Top priority for today’s security leaders
API security is a top priority for today’s security leaders. 73% of enterprises use 50 or more APIs, while 79% develop and publish APIs externally. 80% of security leaders would like to gain more control over their API security, and 91% of security leaders intend to make API security a priority over the next two years.
There is a clear drive for an API Security Backbone, with the top priorities being access control (63%), security testing (53%), and anomaly detection and prevention (43%). The top enablers of this backbone are integrations with existing systems (52%) and API visibility (50%).
However, current technologies do not holistically address all elements of the ideal backbone. 82% of enterprises either use or plan to use an API management platform to strengthen access control and provide runtime protection via the API Gateway.

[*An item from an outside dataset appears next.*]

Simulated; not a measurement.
{"formula": "Cs2CeW3O12", "space_group": "R-3m", "property": "orbital make-up of the electronic states", "method": {"name": "r²SCAN, with Löwdin's projections of the states", "program": "our DFT code", "known_error": "In our tests on 61 crystals, our DFT code and VASP agreed within 0.05 eV on a centre and 1 point on a share nine times in ten, but another choice of orbitals often changes a share by 10 to 60% of itself, and typically moves a centre by 0.1 eV, or by 0.3 for an early metal's d and 0.7 for a metal's p."}, "notes": ["Our DFT code projects the states on free atoms' orbitals, made orthogonal by Löwdin's method, and our own script averages over energy, so counts and shares are approximate.", "A shell's centre is the mean energy of the middle 80% of its filled states, over all its element's atoms, and its marks are the means around their 10% and 90% points. Its count includes its share of the bonds, so a formally empty shell has one too.", "What a shell has below the lowest energy that is counted, as in the 2s bands of N, O and F, is left out, so its count can be short.", "Energies are from the valence-band top, and states are counted down to −12 eV, or −17 for Cs 5p. A shell may have gaps between its marks, so its centre is a mean and needn't be a level. Weight in a distant band can pull a mark far out, and the centre too.", "The shares of the highest filled and the lowest empty state are means over any states that are degenerate with them. Those within 0.3 eV can differ, since a flatter band nearby can outweigh that state.", "The rest of the states lies in shells that aren't named, such as most elements' outer s, or in no orbital, as between the atoms. Most metals' empty p shells aren't projected on, so their neighbours' counts and shares take in part of that weight.", "The empty d shell of Cs isn't projected on, so the other atoms' shares take in part of that weight.", "The d shell of Ce is wide enough to take in part of the neighbours' states, so its weight in the filled states can be too high.", "These states are calculated without spin–orbit coupling, which would split Ce 4f, Cs 5p and W 5d.", "The remaining notes are on the crystal's structure and ground state.", "The gap in r²SCAN is typically 20 to 30% too narrow, by our tests.", "With spin–orbit coupling a gap in r²SCAN is usually too narrow, so it needn't be nearer the real one than the gap without."], "values": {"filled_shells": {"Cs 5p": {"electrons_per_atom": 6.0, "centre_eV": -6.64, "lower_mark_eV": -6.8, "upper_mark_eV": -6.1}, "Ce 5d": {"electrons_per_atom": 1.4, "centre_eV": -2.76, "lower_mark_eV": -5.0, "upper_mark_eV": -1.0}, "Ce 4f": {"electrons_per_atom": 0.9, "centre_eV": -1.27, "lower_mark_eV": -3.3, "upper_mark_eV": -0.5}, "W 5d": {"electrons_per_atom": 3.0, "centre_eV": -4.36, "lower_mark_eV": -6.4, "upper_mark_eV": -2.5}, "O 2p": {"electrons_per_atom": 4.8, "centre_eV": -2.39, "lower_mark_eV": -5.2, "upper_mark_eV": -0.6}}, "shares_within_0.3_eV_of_the_valence_band_top_percent": {"O 2p": 94, "Ce 4f": 2, "the rest": 3}, "shares_within_0.3_eV_of_the_conduction_band_bottom_percent": {"Ce 4f": 90, "W 5d": 6, "O 2p": 3}, "shares_of_the_highest_filled_state_percent": {"O 2p": 94, "Ce 4f": 2, "the rest": 4}, "shares_of_the_lowest_empty_state_percent": {"Ce 4f": 83, "W 5d": 15, "O 2p": 2}}, "structure": {"cell": {"a": 7.368, "c": 19.048}, "sites": [["Cs", "6c", 0, 0, 0.38], ["Ce", "3a", 0, 0, 0], ["W", "9d", 0.5, 0, 0.5], ["O", "18h", 0.1221, 0.8779, 0.1788], ["O", "18h", 0.1417, 0.8583, 0.9308]], "relaxed_in": "r²SCAN", "starting_structure": "a calculated one from the Alexandria database"}, "ground_state": {"method": "r²SCAN", "program": "our DFT code", "energy_above_hull_meV_per_atom": 49, "magnetic_order": "none"}, "notes_on_the_results": {"notes": ["The highest energy at which Cs 5p holds most of the states is −6.46 eV, with no empty range between that and the next filled states."]}, "run_times": {"this_property": ["Our DFT code, r²SCAN single point with density of states (18 atoms, 4×4×4 k-mesh, 9×9×9 k-mesh for the density of states): 32 s on 16 vCPUs (Intel Xeon)."]}}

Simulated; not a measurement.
{"formula": "Sr3CaH4Br4", "space_group": "P4mm", "property": "orbital make-up of the electronic states", "method": {"name": "r²SCAN+rVV10, with Löwdin's projections of the states", "program": "our DFT code", "known_error": "In our tests on 61 crystals, our DFT code and VASP agreed within 0.05 eV on a centre and 1 point on a share nine times in ten, but another choice of orbitals often changes a share by 10 to 60% of itself, and typically moves a centre by 0.1 eV, or by 0.3 for an early metal's d and 0.7 for a metal's p."}, "notes": ["Our DFT code projects the states on free atoms' orbitals, made orthogonal by Löwdin's method, and our own script averages over energy, so counts and shares are approximate.", "A shell's centre is the mean energy of the middle 80% of its filled states, over all its element's atoms, and its marks are the means around their 10% and 90% points. Its count includes its share of the bonds, so a formally empty shell has one too.", "Energies are from the valence-band top, and states are counted down to −12 eV, or −17 for Br 4p. A shell may have gaps between its marks, so its centre is a mean and needn't be a level. Weight in a distant band can pull a mark far out, and the centre too.", "The shares of the highest filled and the lowest empty state are means over any states that are degenerate with them. Those within 0.3 eV can differ, since a flatter band nearby can outweigh that state.", "The rest of the states lies in shells that aren't named, such as most elements' outer s, or in no orbital, as between the atoms. Most metals' empty p shells aren't projected on, so their neighbours' counts and shares take in part of that weight.", "The empty d shells of Sr and Ca are projected on for the shares, and not for the counts.", "The d shells of Sr and Ca are wide enough to take in part of the neighbours' states, so their weight in the filled states can be too high.", "These states are calculated without spin–orbit coupling, which would split Br 4p.", "The remaining notes are on the crystal's structure and ground state.", "The gap in r²SCAN+rVV10 is typically 20 to 30% too narrow, by our tests."], "caution": "The crystal's structure or ground state is in some doubt; see the notes after the results.", "structure": {"cell": {"a": 4.137, "c": 14.478}, "sites": [["Sr", "1a", 0, 0, 0], ["Sr", "1a", 0, 0, 0.4887], ["Sr", "1b", 0.5, 0.5, 0.6799], ["Ca", "1b", 0.5, 0.5, 0.179], ["H", "2c", 0.5, 0, 0.0942], ["H", "2c", 0.5, 0, 0.5845], ["Br", "1a", 0, 0, 0.2567], ["Br", "1a", 0, 0, 0.7628], ["Br", "1b", 0.5, 0.5, 0.4066], ["Br", "1b", 0.5, 0.5, 0.9172]], "relaxed_in": "r²SCAN+rVV10", "starting_structure": "a calculated one, made by putting other elements into a structure from the Materials Project or the Crystallography Open Database and relaxing it with the learned potential PET-OMat"}, "values": {"filled_shells": {"H 1s": {"electrons_per_atom": 1.7, "centre_eV": -0.84, "lower_mark_eV": -2.7, "upper_mark_eV": -0.3}, "Br 4p": {"electrons_per_atom": 5.8, "centre_eV": -2.12, "lower_mark_eV": -3.3, "upper_mark_eV": -0.9}}, "shares_within_0.3_eV_of_the_valence_band_top_percent": {"Br 4p": 50, "H 1s": 36, "Sr 4d": 9, "Ca 3d": 2, "the rest": 3}, "shares_within_0.3_eV_of_the_conduction_band_bottom_percent": {"Sr 4d": 68, "Ca 3d": 23, "Br 4p": 1, "the rest": 8}, "shares_of_the_highest_filled_state_percent": {"Br 4p": 63, "H 1s": 32, "the rest": 4}, "shares_of_the_lowest_empty_state_percent": {"Sr 4d": 71, "Ca 3d": 21, "the rest": 8}}, "ground_state": {"method": "r²SCAN+rVV10", "program": "our DFT code", "energy_above_hull_meV_per_atom": 11, "magnetic_order": "none"}, "notes_on_the_results": {"notes": ["The remaining notes are on the crystal's structure and ground state.", "The crystal's strongest bonds, judged by their lengths, formed layers before its relaxation, and now form a three-dimensional network."]}, "run_times": {"this_property": ["Our DFT code, r²SCAN+rVV10 single point with density of states, 2 runs (12 atoms, 108 k-points, 784-point k-mesh for the density of states): 12 to 17 s each on 16 vCPUs (AMD EPYC).", "Of these, the runs added for the analysis of the shells (methods run: r²SCAN+rVV10) used 3.2 vCPU-minutes.", "Of these, the runs added for the analysis of the band edges (methods run: r²SCAN+rVV10) used 4.5 vCPU-minutes.", "A calculation may also rest on runs that weren't added for it."]}}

Yet, only 1 in 3 respondents believe that their APIs are adequately protected.
Major API security gaps
The survey pointed to three major gaps in API security: responsibility , vulnerability, and technology.
There is a major gap between who security professionals believe should be responsible and the de facto responsible party. 42% of security professionals believe the security teams should be responsible for API security, while in reality, this is only true in 28% of enterprises.
The growing reliance on APIs for various use cases increases the range of potential vulnerabilities: security leaders see their most vulnerable APIs as those that are not protected using an API gateway (40%) and those they consume from 3rd parties (26%).
Security leaders overwhelmingly commented that general-purpose application security tools, such as Web Application Firewall (WAF) and Application Security Testing (xAST), are not on their roadmap for the purpose of API Security; in fact, for 50% or more of security leaders, these systems are not even an option.